Accents and String#tr

I wrote this method

def self.normalize_for_sorting(s)
return nil unless s
norm = s.downcase
norm.tr!(‘ÁÉÍÓÚ’, ‘aeiou’)
norm.tr!(‘ÀÈÌÒÙ’, ‘aeiou’)
norm.tr!(‘ÄËÏÖÜ’, ‘aeiou’)
norm.tr!(‘ÂÊÎÔÛ’, ‘aeiou’)
norm.tr!(‘áéíóú’, ‘aeiou’)
norm.tr!(‘àèìòù’, ‘aeiou’)
norm.tr!(‘äëïöü’, ‘aeiou’)
norm.tr!(‘âêîôû’, ‘aeiou’)
norm
end

to normalize strings for sorting. This script is UTF-8, everything is
UTF-8 in my application, $KCODE is ‘u’.

But it does not work, examples:

Andrés -> andruos
López  -> luupez
Pérez  -> puorez

I tried to “force” it with Iconv.conv(‘UTF-8’, ‘ASCII’, ‘aeiou’) to
no avail. Any ideas?

– fxn

DÅ?a Utorok 21 Február 2006 00:28 Xavier N. napísal:

 norm.tr!('à èìòù', 'aeiou')
Andrés -> andruos
López  -> luupez
Pérez  -> puorez

I tried to “force” it with Iconv.conv(‘UTF-8’, ‘ASCII’, ‘aeiou’) to
no avail. Any ideas?

– fxn

Apparently, not all String methods were created equal:

david@chello082119107152:~$ irb
irb(main):001:0> $KCODE = ‘u’
=> “u”
irb(main):002:0> require ‘jcode’
=> true
irb(main):003:0> “Andrés”.tr(“áéíóú”, “aeiou”)
=> “Andres”

jcode to the rescue!

David V.

Xavier N. wrote:

norm.tr!('àèìòù', 'aeiou')

Andrés -> andruos
López -> luupez
Pérez -> puorez

I tried to “force” it with Iconv.conv(‘UTF-8’, ‘ASCII’, ‘aeiou’) to no
avail.
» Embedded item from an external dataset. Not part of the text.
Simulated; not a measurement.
{"formula": "YScSe3", "space_group": "Imm2", "property": "electric field gradients and quadrupole couplings", "method": {"name": "r²SCAN+rVV10", "program": "dft", "known_error": "In our tests on 74 crystals, 83 quadrupole couplings of various elements lay typically 10% from the measured ones, and within 25% four times in five, though small ones can be far off."}, "notes": ["The gradients are for atoms at rest. Vzz is the tensor's principal value of largest size. A coupling is the size of eQVzz/h, for the isotope's tabulated quadrupole moment Q (Stone, IAEA, INDC(NDS)-0833, 2021). A site's number counts its element's sites in the structure's order.", "The remaining notes are on the crystal's structure and ground state.", "The gap in r²SCAN+rVV10 is typically 20 to 30% too narrow, by our tests."], "caution": "Some of these results are doubtful; see the notes after them.", "values": {"sites": {"Y": {"Vzz_1e21_V_per_m2": -0.36, "asymmetry": 0.99}, "Sc": {"Vzz_1e21_V_per_m2": 1.54, "asymmetry": 0.28, "Vzz_axis": "along b (towards a neighbouring Se)", "isotope": "45Sc", "quadrupole_coupling_size_MHz": 8.21, "highest_NQR_line_MHz": 1.75}, "Se1": {"Vzz_1e21_V_per_m2": 6.96, "asymmetry": 0.7}, "Se2": {"Vzz_1e21_V_per_m2": -6.95, "asymmetry": 0.54}, "Se3": {"Vzz_1e21_V_per_m2": 1.94, "asymmetry": 0.84}}}, "structure": {"cell": {"a": 3.937, "b": 5.524, "c": 12.193}, "sites": [["Y", "2a", 0, 0, 0], ["Sc", "2a", 0, 0, 0.321], ["Se", "2b", 0, 0.5, 0.3341], ["Se", "2b", 0, 0.5, 0.6678], ["Se", "2b", 0, 0.5, 0.9724]], "relaxed_in": "r²SCAN+rVV10", "starting_structure": "a calculated one from the Alexandria database"}, "ground_state": {"method": "r²SCAN+rVV10", "program": "dft", "energy_above_hull_meV_per_atom": 41, "magnetic_order": "none"}, "notes_on_the_results": {"notes": ["Where the asymmetry is near 1, Vzz's sign and axis say little."]}, "run_times": {"this_property": ["r²SCAN+rVV10 single point with electric field gradients (5 atoms, 320 k-points): 26 s on 4 vCPUs (Intel Xeon)."]}}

Any ideas?

– fxn

Hi,

My guess is that the “tr” method treats its arguments as a string of
bytes. And because characters with accents need more than 1 byte in
UTF-8, #tr doesn’t do what you would expect it to. (It’s not even tr’s
fault, how is it supposed to know that two bytes actually represent a
single character?)

The solution is not to use #tr!, but #gsub!. It isn’t as short, but at
least it’s right :wink:

norm.gsub!(‘ä’, ‘a’)
norm.gsub!(‘ë’, ‘e’)

and so on…

And because that is against DRY (Don’t Repeat Yourself), I would
recommend storing the mapping as a hash:

accents = { ‘ä’ => ‘a’, ‘ë’ => ‘e’, … }
accents.each do |accent, replacement|
norm.gsub!(accent, replacement)
end

Regards,
Robin S.